Joanne Dorrian asked Ards North Down councillors to support her family’s proposal in their corporate response to the consultation.

She said: “Lisa’s very active police investigation is closer now to getting justice than we have ever been, and we find ourselves in a very confident position. So in joining forces with the Murray family, we are proposing to change the administrative and legislations around no body murders and how they are treated in the judicial system.”

Referring to the questions posed in the consultation, she said: “(We are asked) if concealment should be treated as an aggravating factor as it was in Charlotte’s case.

“That obviously leads to the discretion of the judge, which we are totally respectful of, but when we have aggravating factors and mitigating factors, he still has only 16 years before he is eligible for parole. What we are saying is we would not like it to be considered an aggravating factor.”

She added: “We would like to re-categorise no body murders into the very serious category, and in doing that, whenever the sentencing review is brought in early in the next mandate, that it will be a minimum starting point at 20 years.
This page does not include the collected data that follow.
Computed values

anatase TiO2 with 3 Ti replaced by Te in a supercell of 8 formula units (stress-free P1 structure, one SQS configuration) was studied in DD-PBE0 on r²SCAN+rVV10 geometries (remark: not checked against measurements; the anatase cell is partly reconstructed), where its theoretical VBM–CBM gap equals 3.9 eV.

monoclinic (P21/c) Hf0.5Zr0.5O2 with Ce on 6.25% of the cation sites (clamped to the polar phase's (001) plane at +1% biaxial strain, in its own lowest orientation, one quasi-random Hf15Zr15Ce2O64 cell) was studied in HSE06 on r²SCAN+rVV10 geometries (remark: not checked against measurements), where its theoretical VBM–CBM gap (counting any defect levels) equals 4.1 eV.

Within HSE06 on r²SCAN+rVV10 geometries, Ca+Ti co-substituted GaN in the zinc blende structure (cation site fractions: Ca 8.33%, Ti 8.33%) (zero stress, one Ga40Ca4Ti4N48 special quasirandom structure (SQS)) (remark: this method missed its lab check) is found to have a theoretical VBM–CBM gap (counting any defect levels) of 2.8 eV.

Within LDA on r²SCAN+rVV10 geometries, bulk wurtzite AlN (stress-free) (remark: not checked against measurements) is found to have a theoretical VBM–CBM gap of 4.3 eV.

polar orthorhombic (Pca21) ZrO2 with Ti on 6.25% of the cation sites ((111) film at +3% biaxial strain, one quasi-random Zr30Ti2O64 cell) was studied in HSE06 on r²SCAN+rVV10 geometries (remark: not checked against measurements; the polar phase is strongly distorted), where its theoretical VBM–CBM gap (counting any defect levels) equals 4.8 eV.

Gd-doped polar orthorhombic Hf0.5Zr0.5O2 (Pca2₁) with Gd on 6.25% of cation sites and charge-compensating vacancies on 1.56% of O sites (zero pressure, single Hf15Zr15Gd2O63 SQS realization, uniform (no nucleation or domain walls) switching through the tetragonal phase) was studied in HSE06 on r²SCAN+rVV10 geometries (remark: the tetragonal structure is distorted; 4f levels left out), where its theoretical VBM–CBM gap (at the transition state) equals 5.3 eV.

Within DFT (LDA), wurtzite GaN containing 4.17 at.% ytterbium relative to total cations (zero stress, one Ga46Yb2N48 special quasirandom structure (SQS)) (remark: the same calculation in HSE06 missed its lab check; 4f levels left out) is found to have a theoretical VBM–CBM gap (counting any defect levels) of 2.2 eV.

tetragonal HfO2:Gd,Nb (P42/nmc, 3.12% Gd and 3.12% Nb relative to all cations) (zero stress, one Hf30GdNbO64 special quasirandom structure (SQS)) was studied in HSE06 on r²SCAN+rVV10 geometries (remark: not checked against measurements; 4f levels left out), where its theoretical VBM–CBM gap (counting any defect levels) equals 5.0 eV.

Within DFT (LDA), an anatase cell of 8 TiO2 units in which scandium replaces 2 of the titanium atoms and chlorine replaces 2 of the oxygen atoms (most stable arrangement identified, P1 cell fully relaxed at 0 GPa) (remark: not checked against measurements) is found to have a theoretical VBM–CBM gap of 2.4 eV.

Within HSE06 on r²SCAN+rVV10 geometries, monoclinic Hf0.5Zr0.5O2 (P21/c) (coherent with the (001) plane of the polar phase at -1% biaxial strain, in its own most stable orientation, one SQS supercell (Hf16Zr16O64)) (remark: not checked against measurements) is found to have a theoretical VBM–CBM gap of 5.5 eV.

Within DFT (PBEsol), the polar Pca2₁ phase of ZrO2 with 6.25 cat.% Si (coherent with the (001) plane of the polar phase at -1% biaxial strain, in its own most stable orientation, one SQS supercell (Zr30Si2O64)) (remark: not checked against measurements) is found to have a theoretical VBM–CBM gap (counting any defect levels) of 3.7 eV.

Within HSE06 on r²SCAN+rVV10 geometries, the polar Pca2₁ phase of ZrO2 with 6.25 cat.% Ge ((111) film, +2% biaxial strain, one Zr30Ge2O64 SQS, lowest-barrier unconstrained switching path found, 32 f.u.) (remark: the polar phase is strongly distorted) is found to have a theoretical VBM–CBM gap (at the transition state) of 5.5 eV.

That’s a good starting point, although it is not as much as other places around the world.”

She said: “We are not in this to lock up the criminal and throw away the key, we want to encourage as early a disclosure as to where (the victims) are as possible.

“We want to incentivise early disclosure, and not wait until the parole stage, as in Helen’s Law, where on a statutory footing they have to consider the non-disclosure before they would be eligible for parole.”

She said: “When we get to the conclusion of the proceedings, and the murderer has been found guilty and sentenced, they should be given a specified amount of time to disclose where the remains of their victims are.

“If they do that and the victim is found, they can then have their tariff reviewed. It is a one-time only offer to the murderer.”

She said the review time in which the murderer could disclose locations should be between 12 to 18 months “for the prisoner to adjust to their new life in prison, when they are looking at the length of their sentence.”

The consultation on Charlotte’s Law is open until February 7.